_The task_. In the listing that follows, count every line with the word "pair" in it and write only the total.

_Input data_.
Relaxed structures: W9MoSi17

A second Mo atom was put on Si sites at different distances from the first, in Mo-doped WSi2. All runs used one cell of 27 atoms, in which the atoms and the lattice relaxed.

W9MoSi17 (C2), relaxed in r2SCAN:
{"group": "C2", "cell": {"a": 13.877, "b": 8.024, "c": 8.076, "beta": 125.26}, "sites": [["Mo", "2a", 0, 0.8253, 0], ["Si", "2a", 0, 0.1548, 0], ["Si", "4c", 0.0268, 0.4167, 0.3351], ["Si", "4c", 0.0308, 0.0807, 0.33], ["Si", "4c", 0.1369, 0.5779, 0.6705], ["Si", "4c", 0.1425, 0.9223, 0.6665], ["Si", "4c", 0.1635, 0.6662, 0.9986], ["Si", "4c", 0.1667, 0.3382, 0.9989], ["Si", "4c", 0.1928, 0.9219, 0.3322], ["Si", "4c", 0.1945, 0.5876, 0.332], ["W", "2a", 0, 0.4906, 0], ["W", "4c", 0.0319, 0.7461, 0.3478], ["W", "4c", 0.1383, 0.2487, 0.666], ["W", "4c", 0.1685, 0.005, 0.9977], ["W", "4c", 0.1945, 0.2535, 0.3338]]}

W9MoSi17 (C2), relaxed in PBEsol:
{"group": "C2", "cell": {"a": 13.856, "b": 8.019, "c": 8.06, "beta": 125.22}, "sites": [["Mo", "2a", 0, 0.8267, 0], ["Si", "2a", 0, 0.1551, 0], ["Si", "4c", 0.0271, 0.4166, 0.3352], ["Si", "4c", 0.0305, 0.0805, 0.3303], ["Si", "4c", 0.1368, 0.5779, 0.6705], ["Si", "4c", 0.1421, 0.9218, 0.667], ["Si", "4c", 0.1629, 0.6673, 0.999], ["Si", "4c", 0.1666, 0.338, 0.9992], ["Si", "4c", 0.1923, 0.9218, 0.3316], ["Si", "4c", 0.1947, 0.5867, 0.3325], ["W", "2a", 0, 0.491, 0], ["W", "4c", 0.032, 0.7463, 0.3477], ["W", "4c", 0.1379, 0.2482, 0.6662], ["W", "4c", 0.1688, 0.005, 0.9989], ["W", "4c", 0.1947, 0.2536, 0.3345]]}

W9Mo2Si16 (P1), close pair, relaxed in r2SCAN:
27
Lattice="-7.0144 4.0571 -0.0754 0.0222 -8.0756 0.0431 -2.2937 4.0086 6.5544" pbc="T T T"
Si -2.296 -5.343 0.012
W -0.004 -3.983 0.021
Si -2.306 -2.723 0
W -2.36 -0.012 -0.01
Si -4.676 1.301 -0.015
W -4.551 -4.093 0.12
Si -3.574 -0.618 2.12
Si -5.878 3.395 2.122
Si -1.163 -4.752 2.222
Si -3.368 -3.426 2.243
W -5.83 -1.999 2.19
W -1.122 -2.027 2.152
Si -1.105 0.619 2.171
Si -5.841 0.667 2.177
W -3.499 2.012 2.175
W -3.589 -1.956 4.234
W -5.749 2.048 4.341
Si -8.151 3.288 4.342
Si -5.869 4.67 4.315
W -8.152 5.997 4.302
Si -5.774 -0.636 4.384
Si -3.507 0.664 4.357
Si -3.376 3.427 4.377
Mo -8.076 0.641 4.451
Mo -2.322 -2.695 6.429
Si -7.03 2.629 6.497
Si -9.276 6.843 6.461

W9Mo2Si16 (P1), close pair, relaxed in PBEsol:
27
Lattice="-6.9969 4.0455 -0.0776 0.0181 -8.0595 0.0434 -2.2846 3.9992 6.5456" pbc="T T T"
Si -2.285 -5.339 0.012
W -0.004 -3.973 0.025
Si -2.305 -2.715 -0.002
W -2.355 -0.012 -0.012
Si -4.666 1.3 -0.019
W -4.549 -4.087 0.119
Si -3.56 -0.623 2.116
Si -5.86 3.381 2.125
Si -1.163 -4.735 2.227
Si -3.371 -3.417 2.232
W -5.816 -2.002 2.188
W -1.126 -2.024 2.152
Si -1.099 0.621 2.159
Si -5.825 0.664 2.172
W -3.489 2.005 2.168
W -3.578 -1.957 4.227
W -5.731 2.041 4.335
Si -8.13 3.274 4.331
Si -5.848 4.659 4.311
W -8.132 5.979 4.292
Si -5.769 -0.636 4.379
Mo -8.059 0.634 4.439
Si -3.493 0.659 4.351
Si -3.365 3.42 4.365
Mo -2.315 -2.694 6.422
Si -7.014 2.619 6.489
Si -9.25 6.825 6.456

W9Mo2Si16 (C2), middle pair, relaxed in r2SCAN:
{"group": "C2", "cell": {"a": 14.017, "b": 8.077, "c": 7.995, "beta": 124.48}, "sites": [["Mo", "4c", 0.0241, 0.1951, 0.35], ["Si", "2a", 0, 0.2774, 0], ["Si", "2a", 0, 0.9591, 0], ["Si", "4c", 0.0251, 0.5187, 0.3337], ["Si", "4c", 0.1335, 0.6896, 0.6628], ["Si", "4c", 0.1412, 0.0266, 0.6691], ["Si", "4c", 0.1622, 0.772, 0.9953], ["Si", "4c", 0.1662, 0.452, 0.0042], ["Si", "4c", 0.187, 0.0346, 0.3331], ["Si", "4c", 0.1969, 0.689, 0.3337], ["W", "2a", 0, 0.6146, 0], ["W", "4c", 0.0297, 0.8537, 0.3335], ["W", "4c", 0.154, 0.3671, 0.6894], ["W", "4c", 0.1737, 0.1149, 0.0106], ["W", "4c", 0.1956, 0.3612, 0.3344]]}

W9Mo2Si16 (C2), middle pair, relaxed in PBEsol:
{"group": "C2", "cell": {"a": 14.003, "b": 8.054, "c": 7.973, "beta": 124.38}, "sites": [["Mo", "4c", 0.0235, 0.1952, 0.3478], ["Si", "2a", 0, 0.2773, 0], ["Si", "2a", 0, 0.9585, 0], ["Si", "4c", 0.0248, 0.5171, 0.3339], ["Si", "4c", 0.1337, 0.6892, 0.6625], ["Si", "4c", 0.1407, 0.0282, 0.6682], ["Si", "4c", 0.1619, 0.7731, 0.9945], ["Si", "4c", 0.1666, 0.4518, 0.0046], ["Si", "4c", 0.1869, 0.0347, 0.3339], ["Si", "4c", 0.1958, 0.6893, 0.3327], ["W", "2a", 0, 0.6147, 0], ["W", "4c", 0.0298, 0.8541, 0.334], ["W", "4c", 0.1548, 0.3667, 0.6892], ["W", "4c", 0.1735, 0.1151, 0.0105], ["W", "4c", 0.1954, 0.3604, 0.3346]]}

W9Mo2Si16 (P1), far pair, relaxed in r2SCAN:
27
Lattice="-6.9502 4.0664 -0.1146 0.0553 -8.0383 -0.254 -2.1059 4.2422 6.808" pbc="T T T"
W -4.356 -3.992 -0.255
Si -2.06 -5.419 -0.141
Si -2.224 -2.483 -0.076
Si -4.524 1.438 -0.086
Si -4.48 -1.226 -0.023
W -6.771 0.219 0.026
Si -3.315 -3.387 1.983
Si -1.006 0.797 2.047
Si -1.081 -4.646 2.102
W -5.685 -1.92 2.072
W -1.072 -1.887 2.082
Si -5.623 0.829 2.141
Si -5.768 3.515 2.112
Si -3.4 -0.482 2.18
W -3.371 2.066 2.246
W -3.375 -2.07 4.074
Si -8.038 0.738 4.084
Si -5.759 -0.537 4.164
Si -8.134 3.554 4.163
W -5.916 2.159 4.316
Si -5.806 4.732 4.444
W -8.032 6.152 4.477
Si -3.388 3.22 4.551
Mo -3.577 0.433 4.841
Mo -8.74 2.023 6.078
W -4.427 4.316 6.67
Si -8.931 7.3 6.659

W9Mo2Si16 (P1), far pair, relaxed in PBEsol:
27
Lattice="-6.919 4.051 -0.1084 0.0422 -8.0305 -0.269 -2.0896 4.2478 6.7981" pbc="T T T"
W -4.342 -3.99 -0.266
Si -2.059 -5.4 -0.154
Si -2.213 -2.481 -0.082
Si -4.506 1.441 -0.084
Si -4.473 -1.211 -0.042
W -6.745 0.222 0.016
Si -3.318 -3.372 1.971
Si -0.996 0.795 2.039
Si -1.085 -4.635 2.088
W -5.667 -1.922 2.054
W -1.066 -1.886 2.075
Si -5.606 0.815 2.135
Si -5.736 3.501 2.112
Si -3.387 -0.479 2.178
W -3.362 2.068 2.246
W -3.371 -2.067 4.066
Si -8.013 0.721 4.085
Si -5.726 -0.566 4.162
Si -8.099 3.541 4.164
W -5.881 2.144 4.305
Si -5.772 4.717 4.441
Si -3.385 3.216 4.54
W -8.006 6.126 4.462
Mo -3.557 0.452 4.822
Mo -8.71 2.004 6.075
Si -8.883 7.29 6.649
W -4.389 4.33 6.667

_Your solution_. 6